What we urgently need is more communication and consultation to reach agreement on how we can best achieve these goals.

By taking these steps we can help to strengthen the forces that bind us together.  At the same time we must guard against factors that might drive us apart.  The reality is that   multicultural countries – like complex atoms – require special care and attention.  If they are bombarded by too many radical particles, an uncontrolled chain reaction can ensue.

We must learn from the mistakes of our past:

·       We must never again allow ourselves to retrogress to a situation where any South African’s status and rights are determined by his race, rather than by his abilities.

·       We must never again permit a situation where the rights of any individual or community can be abused or where the rule of law can be abrogated.

·       Above all, we must never again try to impose a centralised state ideology on the country.  Most ideologies begin with worthy ideals – such as national self-determination or social and economic equality.  The problem arises when governments try to force human nature and economic forces into the narrow ideological channels that they have devised.   Whenever and wherever this has been tried there have been human, social and economic distortions – and sometimes disasters.  Legislation that ignores basic economic realities and experience leads to stagnation, poverty and unemployment. Initiatives that victimise particular communities and groups inevitably lead to alienation, repression and conflict.

As I mentioned at the opening of my speech, this is a never-ending story.   My autobiography deals with a brief chapter in the history of our country.  It was an important chapter which opened with predictions of impending doom but which concluded on a note of optimism and success.

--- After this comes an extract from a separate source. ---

In the lab, RbH (Fm-3m) shows a volume of 27.35 Å³/atom (298 K, diffraction). According to optB88-vdW, NaCl-type rubidium hydride has a volume per atom of 26.1 Å^3/atom. When AgGaTe2 (I-42d) is measured, the band gap is 1.32 eV (chalcopyrite, 300 K). According to r2SCAN, corrected for spin-orbit coupling, silver gallium telluride in I-42d has a calculated E_gap of 0.56 eV. At the HSEsol level, Co2TiSi in Fm-3m shows a spin magnetic moment μ_S on the cobalt atom of 1.35 Bohr magnetons and a spin magnetic moment μ_S on the titanium atom of 0.32 Bohr magnetons. At the DFT (LDA) level, CaCuP2O7 in P21/c shows a spin magnetic moment μ_S on the copper atom of 0.61 Bohr magnetons. In experiments on LaMg (Pm-3m), the formation enthalpy is -24.3 kJ/mol (β-brass type, 292 K). According to PBE+D3, CsCl-type LaMg has an E_form of -0.10 eV atom⁻¹. Experiment gives ZrFe2 (Fd-3m) a shear modulus of 75.6 GPa (C15 Laves, polycrystal, corrected for porosity, ultrasonic pulse-echo), a Young's modulus of 186 GPa (polycrystal, sound velocities) and a Poisson's ratio of 0.26 (polycrystal, derived from the sound-velocity E and G of Okada et al.). At the r2SCAN+D4 level, C15 ZrFe2 in Fd-3m shows a modulus of elasticity in shear (isotropic) of 85.8 GPa, a polycrystalline elastic modulus E of 213 GPa, a Poisson coefficient ν in the isotropic approximation of 0.240, an elastic tensor component C11 of 233 GPa, an elastic tensor component C12 of 88.0 GPa and an elastic tensor component C13 of 88.0 GPa. Experiment gives CuFeS2 (I-42d) a volume of 18.22 Å³/atom (diffraction). At the DFT (r2SCAN) level, CuFeS2 in I-42d shows a volume per atom of 18.0 Å^3/atom. At the CAM-B3LYP level, rock salt vanadium monoxide (structure optimized with r2SCAN+U) shows a calculated minimum direct band gap of 7.03 eV. At the r2SCANh level, Ba3InS4Cl in I4/mcm shows a calculated minimum direct band gap of 4.03 eV. Measurements on ZnWO4 (P2/c) find a = 4.693, b = 5.721, c = 4.928 Å (diffraction, on the paper's own axes). At the DFT (r2SCAN) level, zinc tungstate in P2/c shows a lattice constant a of 4.677 Å, a b lattice parameter of 5.726 Å and an interaxial angle β of 90.53 deg. In experiments on CaSnO3 (Pnma), the volume is 12.42 Å³/atom (diffraction). According to PBE0, calcium tin oxide in Pnma has a volume per atom of 12.3 Å^3/atom. When CsBr (Pm-3m) is measured, the shear modulus is 8.8 GPa (cubic, polycrystal, 293 K), the Young's modulus is 23 GPa (cubic, 293 K, polycrystalline average calculated from single-crystal elastic data), the Poisson's ratio is 0.262 (CsCl type, single crystal, 298 K, Hill average of single-crystal constants, ultrasonic pulse), the C11 is 31 GPa (cesium chloride, single crystal) and the C12 is 8 GPa (CsCl type). According to DFT (r2SCAN), CsCl-type CsBr in Pm-3m has a modulus of elasticity in shear (isotropic) of 9.24 GPa, a polycrystalline elastic modulus E of 23.1 GPa, a Poisson coefficient ν in the isotropic approximation of 0.251, an elastic tensor component C11 of 30.5 GPa, an elastic tensor component C12 of 7.9 GPa and an elastic tensor component C13 of 7.9 GPa. As measured, CoS2 (Pa-3) has a formation enthalpy of -36.6 kcal/mol (pyrite, 298 K). According to optB88-vdW, cobalt disulfide in Pa-3 has an E_form of -0.46 eV atom⁻¹. According to optB86b-vdW, SrIn2As2 in P63/mmc has a bulk elastic modulus of 47 GPa. At the r2SCAN0 level, RbY(TeO3)2 in Pnma shows an E_form of -2.02 eV atom⁻¹. According to revPBE, paraelectric CDP has a calculated minimum direct band gap of 5.13 eV. According to hybrid DFT (HSE06), spinel tin(IV) nitride in Fd-3m has an E_form of 0.22 eV atom⁻¹. At the revPBE+D3 level, OsAl2 in I4/mmm shows a volume per atom of 13.5 Å^3/atom. According to B3LYP, Ti2GaN in P63/mmc has an elastic tensor component C33 of 290 GPa, an elastic tensor component C44 of 115 GPa and an elastic tensor component C66 of 122 GPa. At the PBE0 level, Ba6BiB3S12 in P21/c (on the r2SCAN+rVV10 structure) shows a calculated minimum direct band gap of 4.17 eV. As measured, CdF2 (Fm-3m) has a bulk modulus of 105.4 GPa (fluorite, 295 K, adiabatic, ultrasonic pulse). At the PET-MAD, Reuss's bound at 300 K, on a structure that the potential relaxed and DFT didn't level, fluorite cadmium(II) fluoride in Fm-3m shows a bulk elastic modulus of 103 GPa. At the BLYP level, BaFeSi4O10 in P4/ncc shows a magnetic moment per atom of 0.25 Bohr magnetons per atom. According to revPBE, ZrPd in Cmcm has a lattice constant a of 3.391 Å, a b lattice parameter of 10.471 Å and a unit cell dimension c of 4.405 Å. Experiment gives InF3 (R-3c) a formation enthalpy of -1189.9 kJ/mol (298 K). According to revPBE+D3, indium(III) fluoride in R-3c has an E_form of -2.43 eV atom⁻¹. As measured, FeCO3 (R-3c) has a bulk modulus of 123.7 GPa (siderite, isotropic polycrystal average). According to r2SCAN+U, Reuss's bound at 300 K, siderite (FeCO3) in R-3c has a bulk elastic modulus of 111 GPa. Experiment gives RbBr (Fm-3m) a zone-centre TO phonon of 92.5 cm⁻¹ (NaCl type, infrared absorption). According to PBE+D3, B1 rubidium bromide has a TO phonon wavenumber at the Brillouin zone centre of 87.6 cm^-1. At the hybrid DFT (HSE06) level, Ba3Tb2P4S16 in Pbcn shows an E_form of -1.33 eV atom⁻¹. According to HSE06+D3, ScSI in Pmmn (remark: it relaxed far from the starting structure) has a calculated E_gap of 2.47 eV. Experimentally, HgTe (F-43m) has a shear modulus of 14.7 GPa, a Young's modulus of 39.4 GPa (290 K, Hill average from single-crystal stiffnesses), a Poisson's ratio of 0.35 (290 K, Hill average from single-crystal stiffnesses), a C11 of 54.1 GPa (300 K) and a C12 of 36.6 GPa (zinc blende, 300 K). At the r2SCAN0 level, mercuric telluride in F-43m shows a modulus of elasticity in shear (isotropic) of 16.2 GPa, a polycrystalline elastic modulus E of 43.5 GPa, a Poisson coefficient ν in the isotropic approximation of 0.338, an elastic tensor component C11 of 57.2 GPa, an elastic tensor component C12 of 38.5 GPa and an elastic tensor component C13 of 38.5 GPa. According to PBE+U, RbCoF3 in Pm-3m has a highest zone-center phonon frequency with LO-TO splitting of 427 cm^-1. Measurements on Ca3Al2Si3O12 (Ia-3d) find a formation enthalpy of -1587.8 kcal/mol, or -3.4427 eV/atom (grossular, 298 K). According to r2SCAN+D3, Ca3Al2Si3O12 in Ia-3d has an E_form of -3.37 eV atom⁻¹. At the revPBE+D3 level, Cu3CdTi4O12 in Im-3 shows a spin magnetic moment μ_S on the copper atom of 0.55 Bohr magnetons.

Now I have opened another chapter in my own personal book.  I have left party politics forever, but still maintain a very active interest in public affairs.   After all, was it not Pericles who said that a citizen who is not involved in public affairs is not minding his own business, but has no business being here at all!  I remain dedicated to the success of  the new South Africa and have developed an active interest in multicultural societies all over the world.  I have established a Foundation that is committed to nurturing relations between communities here and in other multicultural societies; that is dedicated to supporting our constitution as the foundation of the new South Africa; and that will also stimulate research and debate on the problems of multicultural societies here and throughout the world.

I hope that we will be able to make a modest contribution to ensuring that the present and next generations of South African leaders build on the successes that we achieved and avoid the mistakes that we made.  It will help them if they read – and buy- some of the good books that have been written about those exciting times!